Invitation to a Beheading Summary & Study Guide

This Study Guide consists of approximately 37 pages of chapter summaries, quotes, character analysis, themes, and more - everything you need to sharpen your knowledge of Invitation to a Beheading.
This section contains 513 words
(approx. 2 pages at 400 words per page)
Buy the Invitation to a Beheading Study Guide

Invitation to a Beheading Summary & Study Guide Description

Invitation to a Beheading Summary & Study Guide includes comprehensive information and analysis to help you understand the book. This study guide contains the following sections:

This detailed literature summary also contains Topics for Discussion and a Free Quiz on Invitation to a Beheading by Vladimir Nabokov.

Cincinnatus C. is a prisoner, condemned to death and awaiting his beheading for a crime that he doesn't fully understand. Cincinnatus isn't condemned for doing anything; instead, he's condemned for being different from everyone else. That difference seems embodied in the strange, dream-like quality of the world he lives in, a world that seems conjured up by his own mind. At the moment of his beheading, Cincinnatus realizes the strange control he has over the world and dissolves his own cage and oppressors.

As the novel begins, Cincinnatus is sentenced to death and locked in a towering prisoner on top of a mountain. Cincinnatus has never fit in with the rest of the world. Even as a child, others could see that Cincinnatus's soul was "opaque," not "transparent" like everyone else's. Cincinnatus learns to hide his deficiency, and he becomes a kindergarten teacher and marries a woman, Marthe.

However, Marthe is unfaithful to Cincinnatus, and Cincinnatus begins to be less guarded around other people. He is detected as different and sentenced to death. His time in the prison is filled with impossible, dreamlike events. Cincinnatus insists on knowing the scheduled time of execution, but no one will tell him. He writes down his thoughts in a disjointed journal.

One of Cincinnatus's dearest desires is to see Marthe again, and he anxiously awaits her scheduled visit. However, instead of Marthe, he meets a fellow prisoner, M'sieur Pierre. Pierre says that he's in prison for planning to help Cincinnatus escape, but he is a pompous and obnoxious man, pretending sympathy and friendship. Meanwhile, Cincinnatus also meets Emmie, the twelve-year-old child of one of the prison officials.

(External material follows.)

{"formula": "one Ir atom on defective free-standing monolayer 1H-MoS2 (a single V_S in the upper face) under 6% biaxial tension", "case": "where it lands from above", "xc": "r²SCAN+rVV10", "remark": "this method missed its lab check", "out-of-plane position relative to the sheet centre plane [Å]": 1.55}
{"formula": "the aqueous oxidation of the Si-Si bond of Si(SiH3)(OH)F-SiH3 (a cluster model of silicon) by peracetic acid", "case": "3 further explicit waters, etchant at 1 mol/L, multistep oxidation", "xc": "ωB97M-V/C-PCM//B3LYP-D4", "remark": "this method missed its lab check", "Gibbs energy change ΔG for forming the prereaction complex from the separated reactants at 25 °C [kJ mol⁻¹]": 23.3, "Gibbs energy of activation for TS1 measured from the separated reactants (Si-O formation and H transfer, 25 °C) [kJ mol⁻¹]": 55.7, "relative Gibbs energy of the intermediate adduct (25 °C, separated reactants taken as zero) [kJ mol⁻¹]": 57.9, "ΔG‡ of TS2 measured from the separated reactants at 25 °C (Si–O formation with Si–Si and O–O scission) [kJ mol⁻¹]": 74.8, "free energy of the product complex with respect to the isolated reactants at 25 °C [kJ mol⁻¹]": -531.2}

When Cincinnatus finally meets with Marthe, she brings her whole family and all their furniture. He can't even have a single private word with her. After the visit, Cincinnatus begins hearing scratching noises, as if someone is tunneling toward him at night. At the same time, Emmie tells him that she is planning to help him escape.

The prison wall is finally broken through, but instead of rescuers, Cincinnatus finds Pierre and the prison director, laughing at their joke. Pierre leads Cincinnatus through the tunnel to Pierre's cell, where Cincinnatus realizes that Pierre is really the executioner. When Cincinnatus tries to crawl back through the tunnel, though, he ends up outside. Emmie meets him and leads him away, but she leads him back to the prison director's house. Cincinnatus is again in prison.

Finally, Cincinnatus's execution is scheduled, but the night before there is a party for Pierre and Cincinnatus, with all the important local officials. The officials are all sick the next day, and the execution is put off again. Cincinnatus is taken by surprise when he's led away to be executed that afternoon. At the execution, Cincinnatus lays down on the cutting block. Then, he suddenly wonders why he is cooperating with this punishment. He gets up and walks away, as the world of his oppressors crumbles into nothingness in his wake. In the distance, he hears the voices of others like him.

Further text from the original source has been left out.